Traceback (most recent call last):
  File "/home/pimienta/Documents/repos/coding/opensci/bioacoustics/bioacoustics-software/.venv/bin/rse", line 8, in <module>
    sys.exit(main())
  File "/home/pimienta/Documents/repos/coding/opensci/bioacoustics/bioacoustics-software/.venv/lib/python3.10/site-packages/rse/client/__init__.py", line 520, in main
    main(args=args, extra=extra)
  File "/home/pimienta/Documents/repos/coding/opensci/bioacoustics/bioacoustics-software/.venv/lib/python3.10/site-packages/rse/client/imp.py", line 28, in main
    importer.create(
  File "/home/pimienta/Documents/repos/coding/opensci/bioacoustics/bioacoustics-software/.venv/lib/python3.10/site-packages/rse/main/scrapers/googlesheet.py", line 99, in create
    result = update_nonempty(result, data)
  File "/home/pimienta/Documents/repos/coding/opensci/bioacoustics/bioacoustics-software/.venv/lib/python3.10/site-packages/rse/utils/strings.py", line 13, in update_nonempty
    for key, value in source.items():
AttributeError: 'NoneType' object has no attribute 'items'
vsoch commented 1 year ago

It's a malformed row or identifier - I can see it in your logs:

ERROR:rse.utils.urls:Cannot find endpoint https://api.github.com/repos/tree/v0.6.5.

But the client should still skip and provide an error message. Give this branch a try. https://github.com/rseng/rse/pull/79. I'm going for a run - back after!

NickleDave commented 1 year ago

Thank you for starting that branch but I'm not quite sure I understand your reasoning for skipping a malformed row.

Wouldn't that just fail silently without the user not knowing they'd lost a record?

Maybe it would be helpful here to have a clearer error message.

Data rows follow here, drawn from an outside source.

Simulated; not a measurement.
{"formula": "Tl4NpS4", "space_group": "C2/m", "property": "relaxed structure and formation energy", "method": {"name": "r²SCAN+rVV10", "program": "dft", "known_error": "On compounds of Pa to Cm in our tests, with or without rVV10, it missed over 50 measured formation enthalpies by 0.07 to 0.08 eV per atom and 147 volumes by 2.2% on average."}, "notes": ["A learned potential took the relaxation's first steps, and DFT finished it. No distortion of lower symmetry was looked for, except any that an order of spins or orbitals brings, so the crystal may be unstable against one.", "The values with spin–orbit coupling rest on a further run, with no atom moved and the spins started along c. All the others leave it out. With Pa to Cm we haven't tested the coupling's effect on the formation energy against measurement, and it can differ much between functionals and between programs.", "The hull is built from a list of measured and predicted phases of these elements, in the same method. Most of those were relaxed by a learned potential and then loosely by DFT, which in a few left the potential's cell as it was.", "In our tests the cohesive energies of Th to Cm missed by up to 1 eV per atom.", "Without spin–orbit coupling, which lowers free atoms of Tl, Pb, Bi and Po, the cohesive energy is too high.", "A label such as Tl1 counts that element's sites, in the structure's order.", "The formation energy is relative to hcp Tl, α-Np and orthorhombic S₈.", "Our list of phases has no other structure of this formula, so none was compared.", "A partly filled 5f shell has several states in r²SCAN, and a calculation can end in one that is up to 0.1 eV per atom above the lowest, with another gap and another ranking of the magnetic orders.", "The moments on neptunium are the spins alone, without the orbital moment, which opposes the spin and is usually as large or larger. The real moments on neptunium, and their order, may be quite different, or they may vanish.", "Neptunium has no stable isotope, so this crystal is radioactive.", "r²SCAN+rVV10 can choose the wrong magnetic order, or give one to a crystal that really has none."], "caution": "Some of these results are doubtful; see the notes after them.", "structure": {"cell": {"a": 13.829, "b": 4.074, "c": 10.367, "beta": 121.58}, "sites": [["Tl", "4i", 0.19, 0, 0.7629], ["Tl", "4i", 0.4181, 0, 0.6013], ["Np", "2a", 0, 0, 0], ["S", "4i", 0.1694, 0, 0.2889], ["S", "4i", 0.396, 0, 0.0574]], "relaxed_in": "r²SCAN+rVV10", "before_relaxation": {"source": "a calculated one from the Alexandria database", "space_group": "C2/m", "cell": {"a": 14.359, "b": 4.115, "c": 10.609, "beta": 121.34}, "sites": [["Tl", "4i", 0.1999, 0, 0.7771], ["Tl", "4i", 0.4156, 0, 0.6098], ["Np", "2a", 0, 0, 0], ["S", "4i", 0.1671, 0, 0.2791], ["S", "4i", 0.4055, 0, 0.0626]]}}, "values": {"formation_energy_eV_per_atom": -0.96, "energy_above_hull_meV_per_atom": 0, "cohesive_energy_eV_per_atom": 3.92, "band_gap_eV": 0.79, "gap_is_direct": false, "least_direct_gap_eV": 1.11, "density_g_per_cm3": 7.89, "volume_Å3_per_atom": 27.64, "magnetic_order": "ferromagnetic", "kind_of_order_is_decided_in_this_method": false, "net_moment_μB_per_formula_unit": 3.0, "formation_energy_with_spin_orbit_eV_per_atom": -0.899, "band_gap_with_spin_orbit_eV": 0.75, "dimensions_of_bonding": 2, "is_polar": false, "nearest_neighbours_Å": {"Np–S": 2.67, "Tl–S": 2.89}, "neighbours": {"Tl1": "5 S (1 at 2.89, 2 at 3.05 and 2 at 3.37 Å)", "Tl2": "4 S (2 at 2.89, 1 at 3.10 and 1 at 3.26 Å) [TlS₄, all to one side, with angles of 80, 87, 90 and 161°]", "Np": "6 S (2 at 2.67 and 4 at 2.73 Å) [NpS₆ octahedron, angles 84 to 96°]", "S1": "1 Np at 2.67 Å and 5 Tl (2 at 2.89, 2 at 3.05 and 1 at 3.26 Å)", "S2": "2 Np at 2.73 Å and 4 Tl (1 at 2.89, 1 at 3.10 and 2 at 3.37 Å)"}, "shortest_distances_of_other_pairs_Å": {"Tl–Tl": 3.81}, "lowest_mixture_of_other_formulas": [{"formula": "Tl2NpS3", "space_group": "Fddd", "share_of_atoms": 0.667, "formation_energy_eV_per_atom": -1.172, "structure_is_from": "Alexandria"}, {"formula": "Tl2S", "space_group": "P3", "share_of_atoms": 0.333, "formation_energy_eV_per_atom": -0.418, "structure_is_from": "the Materials Project"}], "energy_above_that_mixture_meV_per_atom": -39}, "notes_on_the_results": {"notes": ["Through its 5 S, Tl1 shares edges with 5 Tl and 3 Np, and corners with 7 Tl (Tl–S–Tl 72 to 168°) and 2 Np. Through its 4 S, Tl2 shares edges with 3 Tl and 2 Np, and corners with 9 Tl (Tl–S–Tl 72 to 168°) and 1 Np. Through its 6 S, Np shares edges with 10 Tl and 2 Np, and corners with 6 Tl.", "The strongest bonds, judged by their lengths, form layers, and the shortest contact between those is Tl–S at 3.37 Å.", "The relaxed crystal is itself among the listed phases, one from Alexandria.", "The magnetic order is undecided, since the lowest states are too close to rank with confidence.", "The gap depends on the order: in r²SCAN+rVV10 and on the same k-points, another state, with opposed spins and no net moment, has a gap that is 0.05 eV wider.", "The band gap is indirect, from Γ to a point near k = (0.92, 0.35, −0.08). Both edges of the gap belong to the majority spin. The least direct gap within one spin lies at the zone-boundary point k = (0.5, 0.5, −0.5). r²SCAN puts the filled 5f levels of neptunium too high and the empty ones too low, so the real gap may be much wider than r²SCAN's. Here k is in the reciprocal axes of the conventional cell."]}, "run_times": {"relaxation_and_ground_state": ["The learned potential PET-OMat, first guess at the structure, which DFT may not use (9 atoms): 8 s on 4 vCPUs (AMD EPYC).", "r²SCAN+rVV10 single point, 2 runs (9 atoms): 30 s (108 k-points, light settings) and 2.2 min (36 k-points, spin-polarised) on 4 vCPUs (Intel Xeon).", "r²SCAN+rVV10 single point, 12 runs (spin-polarised): from 21 s (9 atoms, 120 k-points, light settings) to 3.4 min (36 atoms, 32 k-points, light settings) on 16 vCPUs, summing to 11 min.", "r²SCAN+rVV10 relaxation, 5 runs (spin-polarised): from 61 s (9 atoms, 144 k-points, 2 steps) to 16 min (36 atoms, 48 k-points, 2 steps) on 16 vCPUs, summing to 25 min.", "r²SCAN+rVV10 single point with band energies, 3 runs (9 atoms, spin-polarised): from 27 s (48 k-points, bands at 16 k-points) to 1.8 min (192 k-points, bands at 34 k-points) on 16 vCPUs, summing to 3.4 min.", "r²SCAN+rVV10+SOC single point with band energies (9 atoms, 48 k-points, bands at 16 k-points): 61 s on 16 vCPUs (AMD EPYC).", "Together these used 11 vCPU-hours."]}}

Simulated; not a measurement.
{"formula": "ZrWGe", "space_group": "Pnma", "property": "optical response and colour of a metal", "method": {"name": "r²SCAN", "program": "dft", "known_error": "In our tests on 21 metals, its reflectance near 633 nm missed the measured one by 4 percentage points in the median, but by 19 to 28 in copper, TiN and AuAl₂, and in an earlier test by 38 in VN."}, "notes": ["The spectrum is that of independent particles, without local fields or spin–orbit coupling. The free electrons' damping isn't calculated, but taken as 0.1 eV. The transitions between bands are smeared by 0.1 eV, and their lifetimes, which would smooth peaks and dips, are left out.", "A reflectance is a flat surface's at normal incidence, and the colour is that of its mirror reflection in daylight. They and ε are means over polarisations. The film is free-standing and has that mean ε, and the sunlight is AM1.5G. The sphere is far smaller than the wavelength, and a value for a range is a mean over photon energy.", "The lowest plasmon is taken as the first energy at which ε₁ rises through zero with an ε₂ under 2, or under 5 if that zero is sharp. The strongest peak of energy loss can lie far higher. Over 8 eV ε₁ often grazes zero, so the plasmon can be many eV wide, and another zero could have counted. Its energy hasn't been tested against measurement."], "structure": {"cell": {"a": 7.013, "b": 3.588, "c": 8.325}, "sites": [["Zr", "4c", 0.0464, 0.25, 0.1669], ["W", "4c", 0.1269, 0.25, 0.5579], ["Ge", "4c", 0.2505, 0.25, 0.8587]], "relaxed_in": "r²SCAN", "starting_structure": "a calculated one from the Alexandria database"}, "values": {"unscreened_plasma_energy_of_free_electrons_eV": 3.27, "least_unscreened_plasma_energy_over_polarisations_eV": 2.81, "polarisation_of_plasmon_and_onset": "along a", "lowest_plasmon_eV": 19.86, "interband_onset_eV": null, "reflectance_percent": {"450 nm": 48, "550 nm": 51, "633 nm": 50, "650 nm": 51}, "permittivity_at_633_nm": {"ε1": 5.3, "ε2": 20}, "interband_ε2": {"0.5 eV": 67, "0.75 eV": 44, "1 eV": 35, "1.25 eV": 26, "1.5 eV": 21, "2 eV": 20, "3 eV": 16, "5 eV": 11}, "colour_CIELAB": {"L*": 76, "a*": -1, "b*": 3, "C*": 3}, "sunlight_absorbed_by_an_opaque_piece_percent": 45, "daylight_through_a_10_nm_film_percent": 22, "width_of_hyperbolic_range_eV": 0.0, "absorption_of_a_small_sphere_in_water_um2_per_um3": {"400 to 700 nm": 12, "700 to 1350 nm": 5.2}, "mean_interband_ε2_from_800_to_2500_nm": 36}, "ground_state": {"method": "r²SCAN", "program": "dft", "energy_above_hull_meV_per_atom": 52, "magnetic_order": "none"}, "notes_on_the_results": {"notes": ["The free electrons' plasma energy is 3.27 eV (3.7 along a, 2.8 along b and 3.2 along c). The plasmon is given for light polarised along a, where the crystal conducts best. That polarisation's ε₁ first rises through zero at 1.49 eV, but with an ε₂ of 21 that is too damped to count as a plasmon. The lowest zero that is sharp, or has little loss, is the plasmon at 19.86 eV.", "Up to 8 eV, the mean ε₂ of the transitions between bands has a local peak of 10 at 7.4 eV. For light polarised along a, the ε₂ of the transitions between bands is already over 1 at 0.3 eV, the lowest energy that is looked at, so no onset is given. A clear window, in which it stays under 1 just above the plasmon, is looked for only where the plasmon lies under 5 eV.", "At 633 nm, depending on the polarisation, it reflects 51% along a, 52% along b and 48% along c, a contrast of 3 points by the unrounded values.", "The absorption of a small sphere of it in water has no strong, clear peak between 0.5 and 5 eV, but rises to 46 μm² per μm³ by 5 eV. The sphere's plasmon needs ε₁ near −3.5 and a small ε₂.", "From 5.62 eV to 7.42 eV, ε₁ is negative for one polarisation and positive for another, and that is the widest of several such stretches. But to count as hyperbolic it has to be larger in size than ε₂ in both, and no such range is 0.05 eV wide. Within that stretch it comes nearest at 7.26 eV, where ε is −2.4 + 9.1i along a, −0.17 + 8.9i along b and 3.2 + 12i along c."]}, "run_times": {"this_property": ["r²SCAN single point with independent-particle optics (12 atoms, 288 k-points, 144-point k-mesh for the optics, 184 bands, k·p interpolation between the k-points): 2.6 min on 4 vCPUs (AMD EPYC)."]}}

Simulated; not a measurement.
{"formula": "NaMgAs", "space_group": "P4/nmm", "property": "lattice thermal conductivity", "of": {"temperature_K": 300}, "method": {"name": "the phonons' Boltzmann equation with three-phonon, four-phonon and isotope scattering, and wave-like tunnelling between branches, on forces from r²SCAN", "program": "The DFT code, phono3py 4.13 and FourPhonon 1.3, with our own scripts for the force constants", "known_error": "In our test of r²SCAN near 300 K on 7 crystals with such strongly damped phonons, it was typically a factor of 1.4 from the measured value, and mostly too low."}, "notes": ["The conductivity is a mean over directions, for the perfect lattice as it is at 0 K, whether or not that survives to this temperature.", "The force constants were fitted to the forces in 108 randomly displaced supercells, with Born charges found by perturbation theory with r²SCAN.", "The strongest bonds set the cubic forces' share, which says little of a loosely held atom.", "The carriers' medians are weighted by the heat that each mode carries, and that of the free path needn't be the product of the other two. These medians follow whichever modes still carry the heat, so more scattering can raise them.", "Branches are counted from the lowest at each wavevector.", "The phonons' mesh has 2,025 wavevectors, and a listed mode's share of the heat is that of all its equivalent wavevectors together. The modes nearest Γ also stand for the longer waves that the mesh misses, so their shares, and those of the lowest frequencies, depend on the mesh. The four-phonon rates are sampled at random, so the lifetime and share of a mode that is scattered mostly that way can be far off.", "Tunnelling between branches is in the conductivity, and is left out of the shares of the heat and of the medians.", "The grains' walls are taken to scatter every phonon. The values by axis within one grain have the bulk crystal's tunnelling.", "Wavevectors q are in the reciprocal axes of the conventional cell.", "The remaining notes are on the crystal's structure and ground state.", "The gap in r²SCAN is typically 20 to 30% too narrow, by our tests."], "caution": "Some of these results are doubtful; see the notes after them.", "values": {"conductivity_W_per_m_K": 2.3, "conductivity_by_axis_W_per_m_K": {"a": 2.8, "b": 2.8, "c": 1.5}, "isotopically_pure_conductivity_W_per_m_K": 2.4, "conductivity_in_100_nm_grains_W_per_m_K": 1.9, "conductivity_by_axis_within_one_100_nm_grain_W_per_m_K": {"a": 2.3, "b": 2.3, "c": 1.0}, "frequency_below_which_heat_is_carried_in_100_nm_grains_cm-1": {"50%": 83, "90%": 273}, "percent_of_heat_by_the_lowest_three_branches_in_100_nm_grains": 51, "lattice_thermal_diffusivity_mm2_per_s": 1.4, "isochoric_heat_capacity_MJ_per_m3_K": 1.7, "heat_carriers": {"median_free_path_nm": 7.9, "median_speed_km_per_s": 2.5, "median_lifetime_ps": 3.2, "percent_of_heat_capacity_that_carries_half_the_heat": 2.4}, "frequency_below_which_heat_is_carried_cm-1": {"50%": 61, "90%": 265}, "percent_of_heat_by_frequency_cm-1": {"0 to 50": 39, "50 to 100": 24, "100 to 150": 12, "150 to 200": 1, "200 to 250": 9, "250 to 300": 10, "over 300": 4}, "percent_of_heat_by_branch": {"1": 16, "2": 25, "3": 19, "4": 3, "5": 2, "6": 1, "7 to 18": 34}, "modes_that_carry_the_most_heat": [{"branch": 2, "at": "q = (1/15, 0, 1/9)", "equivalent_wavevectors": 8, "frequency_cm-1": 22, "speed_km_per_s": 3.0, "lifetime_ps": 51, "percent_of_heat": 3.9}, {"branch": 3, "at": "q = (1/15, 0, 0)", "equivalent_wavevectors": 4, "frequency_cm-1": 26, "speed_km_per_s": 5.1, "lifetime_ps": 30, "percent_of_heat": 3.8}, {"branch": 3, "at": "q = (0, 0, 1/9)", "equivalent_wavevectors": 2, "frequency_cm-1": 25, "speed_km_per_s": 4.7, "lifetime_ps": 47, "percent_of_heat": 2.7}, {"branch": 2, "at": "q = (1/15, 1/15, 0)", "equivalent_wavevectors": 4, "frequency_cm-1": 25, "speed_km_per_s": 3.4, "lifetime_ps": 42, "percent_of_heat": 2.1}, {"branch": 3, "at": "q = (1/15, 0, 1/9)", "equivalent_wavevectors": 8, "frequency_cm-1": 33, "speed_km_per_s": 4.5, "lifetime_ps": 11, "percent_of_heat": 1.9}, {"branch": 2, "at": "q = (1/15, 1/15, 1/9)", "equivalent_wavevectors": 8, "frequency_cm-1": 28, "speed_km_per_s": 3.2, "lifetime_ps": 22, "percent_of_heat": 1.8}, {"branch": 2, "at": "q = (2/15, 1/15, 1/9)", "equivalent_wavevectors": 16, "frequency_cm-1": 38, "speed_km_per_s": 3.2, "lifetime_ps": 10, "percent_of_heat": 1.3}, {"branch": 1, "at": "q = (1/15, 0, 0)", "equivalent_wavevectors": 4, "frequency_cm-1": 12, "speed_km_per_s": 2.5, "lifetime_ps": 37, "percent_of_heat": 1.2}], "heat_capacity_weighted_anharmonic_linewidth_percent_of_frequency": 5.6, "cubic_forces_at_classical_thermal_displacements_percent_of_harmonic": 19, "four_phonon_percent_of_heat_carrying_phonons_scattering": 21, "tunnelling_percent_of_conductivity": 6}, "structure": {"origin_choice": 2, "cell": {"a": 4.393, "c": 7.111}, "sites": [["Na", "2c", 0.25, 0.25, 0.3674], ["Mg", "2a", 0.75, 0.25, 0], ["As", "2c", 0.25, 0.25, 0.7843]], "relaxed_in": "r²SCAN", "starting_structure": "a measured one from the Crystallography Open Database"}, "ground_state": {"method": "r²SCAN", "program": "dft", "energy_above_hull_meV_per_atom": 0, "magnetic_order": "none"}, "notes_on_the_results": {"notes": ["The conductivity would be 33% higher without four-phonon scattering, and 1% lower in the relaxation-time approximation.", "Our own correction for the longest sound waves, which phono3py's mesh samples poorly, gives 8% of the conductivity.", "Tunnelling isn't calculated again for the mean values without four-phonon scattering, with one isotope of each element and in grains, but is held at 0.15 W/(m K).", "By the fitted force constants, the lowest optical mode at Γ is 81 cm⁻¹, moving the atoms mostly perpendicular to c, with 81% of its kinetic energy on Na and 16% on As; and the lowest mode of the waves that double the cell, at Z, is 39 cm⁻¹, moving the atoms mostly perpendicular to c, with 74% of its kinetic energy on As and 24% on Mg. Under 40 cm⁻¹ the fit can be off by tens of cm⁻¹, and can hide a weak instability.", "At 300 K its phonons are strongly damped. Heat then also shifts their frequencies, which is left out, and can change the value by a third or more.", "A separate calculation of its harmonic spectrum, by frozen waves, found no imaginary mode at its own wavevectors."]}, "run_times": {"this_property": ["Drawing of randomly displaced supercells: 1 s on 4 vCPUs (AMD EPYC).", "r²SCAN single point, 104 runs: from 9 s (18 atoms, 12 k-points) to 30 s (30 atoms, 12 k-points) on 4 vCPUs (AMD EPYC), summing to 30 min.", "r²SCAN single point, 8 runs: from 7 s (30 atoms, 16 k-points) to 14 s (30 atoms, 3×3×3 k-mesh) on 16 vCPUs (AMD EPYC), summing to 87 s.", "r²SCAN DFPT permittivity and Born charges with their ground state (6 atoms, 100 k-points, 600-point k-mesh for the density and further k-points of its own for the field's response): 76 s on 4 vCPUs (AMD EPYC).", "phono3py and FourPhonon, phonon Boltzmann transport with three-phonon scattering and randomly sampled four-phonon processes, after a fit of force constants to given forces (6 atoms, 2,025 three-phonon q-points): 3.2 min on 16 vCPUs (AMD EPYC).", "Together these used 3.3 vCPU-hours."]}}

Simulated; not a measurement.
{"material": "amorphous Al₅₀Si₅₀ oxynitride with 47% N", "family": "silicate glasses and oxynitrides", "design": {"base": "Si", "second": "Al", "second_percent": 50, "third": null, "third_percent": 0, "fourth": null, "fourth_percent": 0, "nitrogen": 47}, "nominal_atomic_percent": {"Al": 20.69, "N": 27.55, "O": 31.07, "Si": 20.69}, "method": "The learned potential PET-MAD-S 1.6 cooled 6 melts of about 102 atoms (starting temperature 3800 to 4100 K) at 83 to 89 K/ps, with its pressure corrected to DFT's, to 45% of their starting temperature, and then to 300 K in a few ps. r²SCAN+rVV10 then relaxed each glass's atoms and volume at 0 K. Springs kept the hot anions from pairing. So fast a quench leaves more disorder than a real glass has, and the composition may really crystallise or unmix. VASP then calculated the cells in r²SCAN+rVV10 at one k-point, without spin. A cell counts as relaxed if no force is over 0.15 eV/Å. A learned potential proposes how the ions follow a strain or a field, and directions in which it slides are pinned. That can leave one cell's modulus a fifth too high. The moduli are Voigt's averages, an upper bound. Neighbours are counted within 1.32 times the cation's usual distance to its three nearest anions, and their means are over the cations. The mean bond length averages each kind of bond's median. The formation energy is from the elements' crystals and molecules, whose runs had their own cutoff and k-meshes, with no correction. The electrons' responses are plain r²SCAN's. The spectrum is of independent electrons on a finer mesh, with the empty bands raised by HSE06's shift. Tauc's line is fitted where α is 30,000 to 200,000 per cm, and no gap is given where it ends well below the cells' lowest transitions. The index is at 633 nm, from ε∞ in a finite field, with that spectrum's dispersion.", "check_against_measurements": {"summary": "Against measurements on dense films and bulk glasses of oxides and oxynitrides, this method's mean error, and its root-mean-square error in a change, were: density 1% low and 5% (45 cases); Young's modulus 18% low and 21% (29 cases); index 1% high and 3% (34 cases); dielectric constant κ 3% low and 37% (76 cases); Tauc gap 13% low and 23% (31 cases, and 1 with no value). Over amorphous materials of all sorts, they were 1% high and 2% for 50 bond lengths, and 1% high and 13% for 53 coordination numbers. No formation energy or thermal conductivity was compared.", "properties": {"density": {"bar": "met", "least_change_taken_as_resolved": "12%"}, "Young's modulus": {"bar": "missed, with an error in a change of 21% (23% among films), against a bar of 11% and 64% for predicting no change", "least_change_taken_as_resolved": "26%"}, "refractive index": {"bar": "missed, with an error in a change of 4.1% among films, against a bar of 3.5% and 19% for predicting no change", "least_change_taken_as_resolved": "7%"}, "dielectric constant κ": {"bar": "missed, with an error in a change of 37% (45% among films), against a bar of 15% and 90% for predicting no change", "least_change_taken_as_resolved": "57%"}, "Tauc gap": {"bar": "missed, with an error in a change of 23%, against a bar of 9% and 39% for predicting no change", "least_change_taken_as_resolved": "26%"}, "mean bond length": {"bar": "missed, with an error in a change of 2.7% among films, against a bar of 2% and 22% for predicting no change", "least_change_taken_as_resolved": "4%"}, "mean coordination number": {"bar": "missed, with an error in a change of 13% (15% among films), against a bar of 10% and 69% for predicting no change", "least_change_taken_as_resolved": "17%"}}}, "density_g_per_cm3": {"mean": 3.008, "standard_error": 0.03, "cells": 6}, "youngs_modulus_gpa": {"mean": 185.293, "standard_error": 4.572, "cells": 6}, "refractive_index": {"mean": 1.826, "standard_error": 0.011, "cells": 4}, "static_dielectric_constant": {"mean": 8.507, "standard_error": 0.309, "cells": 4}, "tauc_gap_ev": {"mean": 5.221, "standard_error": 0.028, "cells": 4}, "mean_coordination": {"mean": 4.183, "standard_error": 0.018, "cells": 6}, "mean_bond_length_angstrom": {"mean": 1.779, "standard_error": 0.002, "cells": 6}, "formation_energy_ev_per_atom": {"mean": -2.131, "standard_error": 0.011, "cells": 6}, "reuss_lower_bound_on_youngs_modulus_gpa": 178.239, "neighbours": {"Al": {"N": {"number": 2.063, "median_distance_angstrom": 1.888}, "O": {"number": 2.286, "median_distance_angstrom": 1.832}}, "N": {"Al": {"number": 1.548, "median_distance_angstrom": 1.888}, "Si": {"number": 1.774, "median_distance_angstrom": 1.726}}, "O": {"Al": {"number": 1.524, "median_distance_angstrom": 1.832}, "Si": {"number": 1.101, "median_distance_angstrom": 1.647}}, "Si": {"N": {"number": 2.365, "median_distance_angstrom": 1.726}, "O": {"number": 1.651, "median_distance_angstrom": 1.647}}}, "spectrum": {"note": "Near and below the gap it includes the defect states that so fast a quench leaves.", "photon_energy_ev": [4.2, 4.7, 5.2, 5.7, 6.2, 6.7, 7.2, 7.7, 8.2], "epsilon_2": [0.0, 0.018, 0.058, 0.142, 0.347, 0.716, 1.201, 1.638, 2.178]}, "notes_on_the_results": {"remarks": ["HSE06's highest filled and lowest empty levels at Γ, which may be a defect's, lie 4.74, 4.30, 4.58, 4.44 eV apart in the cells. It puts the six levels on each side of the gap 0.91 eV further apart, on average, than r²SCAN does.", "Tauc's line is fitted to the cells' mean r²SCAN spectrum of independent electrons, raised by that much, where α is 30,000 to 200,000 cm⁻¹. α first reaches 10,000 cm⁻¹ at 5.35 eV and 100,000 cm⁻¹ at 6.65 eV.", "The cells' own indices are 1.835, 1.852, 1.806, 1.812, and those cells' mean density is 2.982 g/cm³."]}, "run_times": ["melt and quench on the learned potential PET-MAD-S 1.6 (with VASP's single points, to correct its pressure), 6 runs (99 to 104 atoms): 5,234 to 7,136 s each on 4 vCPUs (AMD EPYC, Intel Xeon).", "r²SCAN+rVV10 relaxation in VASP, 6 runs (99 to 104 atoms): 187 to 481 s each on 16 vCPUs (AMD EPYC, Intel Xeon).", "r²SCAN response to a field in VASP, 4 runs (99 to 104 atoms): 371 to 1,134 s each on 16 vCPUs (AMD EPYC, Intel Xeon).", "r²SCAN+rVV10 force constants in VASP, 4 runs (99 to 104 atoms): 394 to 524 s each on 16 vCPUs (AMD EPYC, Intel Xeon).", "r²SCAN+rVV10 elastic constants in VASP, 6 runs (99 to 104 atoms): 667 to 1,562 s each on 16 vCPUs (AMD EPYC, Intel Xeon).", "HSE06 levels in VASP, 4 runs (99 to 104 atoms): 104 to 363 s each on 16 vCPUs (AMD EPYC).", "r²SCAN optical spectrum in VASP, 4 runs (99 to 104 atoms): 367 to 1,193 s each on 16 vCPUs (AMD EPYC)."]}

Something that prevents us from ending up at the cryptic 'NoneType' object has no attribute 'items'

vsoch commented 1 year ago

Yes I added a warning.

vsoch commented 1 year ago

It’s up to the user to run it again, but if they have just used up extensive numbers of their git api limit and I throw an error and they lose the parsed data, that’s a very frustrating outcome.

Speaking from personal experience.

NickleDave commented 1 year ago

if they have just used up extensive numbers of their git api limit and I throw an error and they lose the parsed data, that’s a very frustrating outcome.

Ah, this makes sense.

Could there be a finally block that writes the parsed data even if there's an exception raised?

NickleDave commented 1 year ago

Could there be a finally block that writes the parsed data even if there's an exception raised?

Nvm, I see there's nesting that makes this non-trivial

NickleDave commented 1 year ago

Passing out for the night but will return to try that branch

vsoch commented 1 year ago

Fixed by #79